§ **WHAT THE EXERCISE ASKS**
For the string "distance", search the entries below and copy every line where it appears.

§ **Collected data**
Simulation summary

a (0 1 0)-oriented Pb2Sn2SeTe3 surface (C2/m, no. 12) (t_film = 11.1 Å) was studied in PET-OMat-S (machine-learned potential), where its specific surface energy equals 0.33 J m-2.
Simulation summary

Crystal; Space group; Functional; Result
alpha-lithium aluminate; -; PBEsol, with the gap widened to HSE06's; "electronic permittivity with the gap widened to HSE06's 2.8; static permittivity with the gap widened to HSE06's 10.9"
ordered AlSb₀.₁₂₅As₀.₈₇₅; F4̄3m, cubic; DD-RSH-CAM with spin-orbit coupling; calculated band gap 1.64 eV
Ba3 Fe2 O9 Te1; P6₃mc, hexagonal; r2SCAN+U; volume 13.8 Å³ per atom
Mg2 Ni1 O3; C2/m, monoclinic; Boltzmann equation in r2SCAN+U; mean width of the phonons, as a share of their frequency, at 300 K by the Boltzmann equation in r2SCAN+U 0.96 %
Calculated properties

Q: What does ωB97M-V//ωB97X-D3(BJ) give for gaseous Zn(NH2)2 (name: diamidozinc)?
A: The weight of N-centered 2p orbitals in the vertical-ionization hole orbital is 94 % and the root-mean-square radius of the orbital emptied on vertical ionisation is 1.3 angstrom.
Simulation summary

single tin atom on free-standing graphene with a divacancy whose 4 rim carbons each carry one H by r2SCAN+rVV10 (remark: this method missed its lab check) => Eb at the lowest-energy site, relative to the free atom (positive = bound) 1.16 eV, transition-state energy relative to the isolated atom, for passage through the sheet 1.73 eV, most favourable site energy per Sn atom relative to bulk Sn 2.23 eV, ETS for penetration vs. bulk Sn 5.12 eV, energy change from an adatom on the pristine sheet to the most stable site -0.70 eV, ΔETS for passing through the sheet (ref. adatom on pristine sheet) 2.19 eV
hydroxylated α-cristobalite SiO2(101) with 4.9 single silanols per nm², etch step (*O)3SiF + HF(g) + H2O(g) → (*O)2SiF2 + *OH + H2O(g) (HF breaking the Si-O back bond, with H2O as the proton's relay), 1.63 nm² surface cell by r2SCAN+rVV10 (remark: this method missed its lab check on barriers; a better way to the gas may need less; a lower path may exist) => effective activation energy Ea,eff (largest uphill climb from any state to a later one, desorption included) 1.41 eV
the reaction MoO2Br2(g) + 3 CH3CH(CH3)OH(g) → Mo(s) + 3 CH3C(CH3)O(g) + 2 HBr(g) + 2 H2O(g) by rev-vdW-DF2 (remark: this method missed its lab check, putting depositions too far uphill) => reaction energy (electronic) 2.83 eV, reaction free energy at 200 °C with each gas at 1 bar 0.19 eV, reaction free energy at 300 °C with each gas at 1 bar -0.28 eV, reaction free energy at 400 °C with each gas at 1 bar -0.74 eV
the gas-phase dissociative ionization e⁻ + SiI → Si⁺ + I + 2 e⁻ by B2GP-PLYP-D3(BJ)//ωB97X-D3(BJ) (remark: not checked against measurements) => thermochemical threshold Eth(0 K) 11.02 eV
Y-substituted CaTiO3 perovskite (2 Y replacing Ca, 1 Ca vacancy, 8-f.u. cell), Pm-symmetry configuration, lowest in energy of those found, stress σ = 0 by DD-PBE0 on r2SCAN+rVV10 geometries (remark: not checked against measurements) => calculated band gap 4.10 eV
LuRu (space group Pm-3m) by RPBE (remark: not checked against measurements) => Fermi surface area (both spin channels included) 44.1 Å⁻², vF (Fermi-surface average) 6.67 ×10⁵ m/s, DOS at EF 1.10 states/(eV atom)
4H-SiC, Pt substitutional on C, 4H, C(k) site, q = +2 by PBEsol (remark: from a small supercell, whose images affect the defect strongly) => Pt–Si distance to the 3 nearest Si neighbors 2.25 Å, longitudinal force constant ΦL(Pt–Si) for the 3 Si atoms nearest to Pt 13.8 eV/Å², 4th shortest Pt–Si interatomic distance 2.32 Å, Pt–Si stretching force constant for the 4th nearest Si atom 10.3 eV/Å²
the 180° domain wall on (10-10) in wurtzite GaN, the zigzag inversion boundary IDB*, at -4% biaxial strain across the polar axis by PBEsol (remark: not checked against measurements) => σDW 396 mJ/m², domain-wall motion barrier per unit wall area 764.1 mJ/m², polarization jump across the domain wall 303.2 μC/cm²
First-principles data

Crystal, Space group, Case, Functional, Remark, Result
TaH2, "P63mc, no. 186", -, r2SCAN meta-GGA, -, density 13.17 g/cm³; energy above competing phases 10 meV/atom; cohesive energy 4.36 eV/atom; states at Fermi level 0.21 per eV per atom
Li2MnP2, "I-42d, no. 122", -, r2SCAN meta-GGA, -, largest atomic moment 3.04 μB; magnetisation 0.38 T; size of the spin polarisation at Fermi level 100 %; lead of parallel spins over the best other order 52 meV per magnetic atom
Li2Hg2Te3, "Imm2, no. 44", -, HSE06 hybrid DFT, -, theoretical least direct gap 1.22 eV
beta-As2Te3, R-3m, temperature: 600, a constant relaxation time in r²SCAN with spin-orbit coupling, -, Seebeck coefficient without doping at 600 K -2 μV/K
Cs2HgPdCl6, "I4/mmm, no. 139", -, r2SCAN meta-GGA, -, mean electron mass 1.78 m_e
GaOCl, "Pca21, no. 29", -, HSE06+D3, -, theoretical least direct gap 4.37 eV; density 3.42 g/cm³; energy above competing phases -2 meV/atom
FeRh2Zn, "Fm-3m, no. 225", -, DFT (PBEsol), -, phonon-limited resistivity at 300 K along the best direction 7.79 μΩ cm; mean spin polarisation of a current that phonons alone scatter 48 %; size of the mean spin polarisation of a current that phonons alone scatter 48 %; largest spin polarisation along any direction of a current that phonons alone scatter 48 %
SrAs, "P63/mmc, no. 194", -, "r²SCAN+rVV10, for the best-conducting or the mean polarisation", -, photon energy at which transitions between bands give an ε2 of 1 for the best-conducting or the mean polarisation 1.69 eV
RbKPdTe2, "Pmmn, no. 59", -, r2SCAN meta-GGA, -, electronic permittivity 6.85
ZrTiNb4, "P-3m1, no. 164", -, r²SCAN with the coupling to phonons, -, Sommerfeld coefficient γ in r2SCAN 39.93 mJ/(mol K²)
beta-BeO, -, -, DFT (PBEsol), -, rise of pressure for each kelvin at fixed volume and 300 K by PBEsol 2.73 MPa/K; absolute value of the mean linear thermal expansion at 300 K by PBEsol 4.7 10⁻⁶/K
Li2MoF5, "C2/m, no. 12", -, r²SCAN+U, -, density 3.59 g/cm³; energy above competing phases 82 meV/atom
Rb2Cd2TeO6, "C2/m, no. 12", -, r2SCAN meta-GGA, -, mean electron mass 0.38 m_e
Mg(BF4)F, "C2/c, no. 15", -, r²SCAN+rVV10, -, static permittivity 4.1
β-Lu2Si2O7, -, -, r2SCAN meta-GGA, without LO-TO splitting, top optical phonon 1106 cm-1
Sr2ZnSb2, "P-6m2, no. 187", -, r²SCAN+rVV10, -, energy of formation -0.86 eV/atom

First-principles data

With TASK, we obtain for Lu2SnGeO7 (space group Imma, no. 74) an orientationally averaged effective hole mass (harmonic average) of 1.983 m₀.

First-principles data

Ti<sub>4</sub>PdIn<sub>5</sub> in P4/mmm, tetragonal was studied in r2SCAN meta-GGA, where its V<sub>zz</sub>(Pd) equals 5.67 ×10²¹ V/m², its EFG asymmetry parameter η at the Pd site equals 0.00, its absolute value of the nuclear quadrupole coupling constant of palladium equals 90.6 MHz and its highest nuclear quadrupole resonance frequency of palladium equals 27.2 MHz.
Nb<sub>2</sub>PdSn in P2<sub>1</sub>/m, monoclinic was studied in r2SCAN meta-GGA, where its intraband plasma frequency equals 4.17 eV, its root-mean-square Fermi velocity equals 4.68 ×10⁵ m/s, its bulk resistivity × electron mean free path equals 15.0 ×10⁻¹⁶ Ω m², its plasma frequency along the direction where it is lowest equals 2.47 eV, its maximum plasma energy ħω_p equals 5.12 eV and its figure of merit ρλ along the optimal transport axis equals 10.2 ×10⁻¹⁶ Ω m².
Ti<sub>4</sub>C<sub>2</sub>ON in R-3m, rhombohedral was studied in r2SCAN meta-GGA, where its ⟨q<sub>Bader</sub>⟩(Ti) equals 1.79 e, its ⟨q<sub>Bader</sub>⟩(C) equals -1.96 e, its ⟨q<sub>Bader</sub>⟩(O) equals -1.46 e and its ⟨q<sub>Bader</sub>⟩(N) equals -1.78 e.
Measurements on BeSe (F-43m) find a band gap of 4.0 eV. Measurements on BeSe (zincblende, F-43m) find a smallest direct gap of 5.5 eV (direct gap at zone centre). Within HSE06 hybrid DFT, wurtzite beryllium selenide is found to have a calculated minimum vertical gap between the valence and conduction bands of 4.98 eV, a calculated band gap with SOC of 3.96 eV and a calculated minimum vertical band gap in the presence of SOC of 4.82 eV.
SrCaGa<sub>2</sub>Al<sub>2</sub> in P-3m1, trigonal was studied in r2SCAN meta-GGA, where its bare conduction-electron plasma energy E<sub>p</sub> equals 2.53 eV, its lowest bare plasma energy over all polarisations equals 1.87 eV, its ħω of the lowest plasmon equals 12.16 eV, its Q<sub>LSP</sub> (−ε′/ε″) at 633 nm equals 0.11, its solar-weighted absorptance of an optically thick sample equals 50 % and its visible light transmission (VLT) through a 10 nm film equals 35 %.
As<sub>4</sub>Te<sub>3</sub> in R-3m, rhombohedral was studied in r2SCAN+rVV10, where its occupation n_4s per As atom equals 1.9, its occupied As 4s band center relative to the Fermi level equals -11.18 eV, its occupation n_4p per As atom equals 3.1, its occupied As 4p band center relative to the Fermi level equals -4.25 eV, its occupation n_5s per Te atom equals 1.9 and its occupied Te 5s band center relative to the Fermi level equals -11.72 eV.
Within r2SCAN shifted to the HSE06 gap+SOC, KHIBr in Pm, monoclinic is found to have a zero-frequency electronic refractive index of 1.70, an optical permittivity ε<sub>opt</sub> of 2.88, a real refractive index (589 nm) of 1.74, a Δn(λ → ∞) of 0.295, a refractive-index anisotropy at 589 nm of 0.341 and an Abbe coefficient of 23.
Within r2SCAN meta-GGA, BaPd4Pt in Cmmm is found to have a ρ × λ (worst axis) of 16.8 ×10⁻¹⁶ Ω m².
Calculated properties

Sc3CoC4 [Immm] (under biaxial strain of +2% in the (001) plane) was studied in PBE, where its longest center-to-vertex distance in the Co coordination polyhedron equals 2.081 Å and its strain along the (001) plane normal equals -1.052 %.

A free-standing 2D crystal of HfTiS2Se2 (uniaxial strain εxx = +1%, x ∥ shortest lattice vector) was studied in PW91, where its calculated lowest direct bandgap equals 0.219 eV.

Y5GaN6 [P-6m2] was studied in PBEsol, where its reciprocal of the direction-averaged inverse hole effective mass equals 0.304 m_e, its modulus of rigidity (Hill average) equals 43.75 GPa, its VRH-averaged elastic modulus E equals 118.6 GPa and its VRH Poisson's ratio equals 0.356.

A free-standing 2D crystal of TaPtS3Se (in-plane εxx = εyy = +1%) was studied in PBEsol, where its calculated Eg equals 0.00 eV.

Within r2SCAN, a free-standing 2D crystal of VMoO5 (-1% in-plane uniaxial strain perpendicular to the shortest lattice vector) (remark: doubtful) is found to have a net spin moment of 0.14 μB per atom.

Within PBEsol, cubic perovskite KCdF3 is found to have a volume of 16.8 Å³ per atom. In the lab, KCdF3 (Pnma) shows a volume of 16.13 Å³/atom (diffraction).

Within PBEsol, infinite-layer CaCuO2 is found to have a volume of 11.5 Å³ per atom.

CsTlVO3 [Cmcm] was studied in PBE+U, where its net spin moment equals 0.17 μB per atom.

Within MACE-MPA-0 (machine-learned potential), rutile-type VF2 (under biaxial strain of -0.5% in the (001) plane) is found to have a volume of 12.9 Å³ per atom. As measured, unstrained VF2 (P42/mnm) has a volume of 12.44 Å³/atom (diffraction).

SiO2 [P6_222] (under biaxial strain of +1% in the (11-20) plane) was studied in LDA, where its conduction-band effective mass equals 0.53 m_e. In experiments on SiO2 (amorphous), the electron mass is 0.5 m_e (film, tunnelling effective mass, thermally grown thin oxide, Fowler-Nordheim tunnelling).

Within r2SCAN, PbSiGe2 [P2] (keeping the SnSiGe2 lattice) is found to have a calculated Eg of 0.00 eV.

Within rev-vdW-DF2, PbNiCl4 [C2/m] (under biaxial strain of -4.5% in the (100) plane) is found to have a net spin moment of 0.33 μB per atom.

C15 TiCo2 [Fd-3m] (under uniaxial strain of -1.5% in the [001] direction) was studied in PBE, where its volume equals 12.1 Å³ per atom. In experiments on unstrained TiCo2 (Fd-3m), the volume is 12.55 Å³/atom (diffraction).

Zn6SeTe5 [P-3m1] was studied in PET-MAD-S 1.6 (machine-learned potential), where its lowest ω_opt(Γ) (< 0 if imaginary) equals -71.13 cm-1.

Within MEAM (force field), alpha-Al (under biaxial strain of -1% in the (001) plane) is found to have a strain energy of 0.728 meV atom⁻¹ and a mean in-plane stress σ∥ (positive = tensile) of -0.721 GPa.

SnSi2O6 [C2] (under biaxial strain of -2.4% in the (001) plane) was studied in PBEsol, where its volume equals 13.5 Å³ per atom.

§ **SOLUTION FOR THIS TASK**
4H-SiC, Pt substitutional on C, 4H, C(k) site, q = +2 by PBEsol (remark: from a small supercell, whose images affect the defect strongly) => Pt–Si distance to the 3 nearest Si neighbors 2.25 Å, longitudinal force constant ΦL(Pt–Si) for the 3 Si atoms nearest to Pt 13.8 eV/Å², 4th shortest Pt–Si interatomic distance 2.32 Å, Pt–Si stretching force constant for the 4th nearest Si atom 10.3 eV/Å²
Sc3CoC4 [Immm] (under biaxial strain of +2% in the (001) plane) was studied in PBE, where its longest center-to-vertex distance in the Co coordination polyhedron equals 2.081 Å and its strain along the (001) plane normal equals -1.052 %.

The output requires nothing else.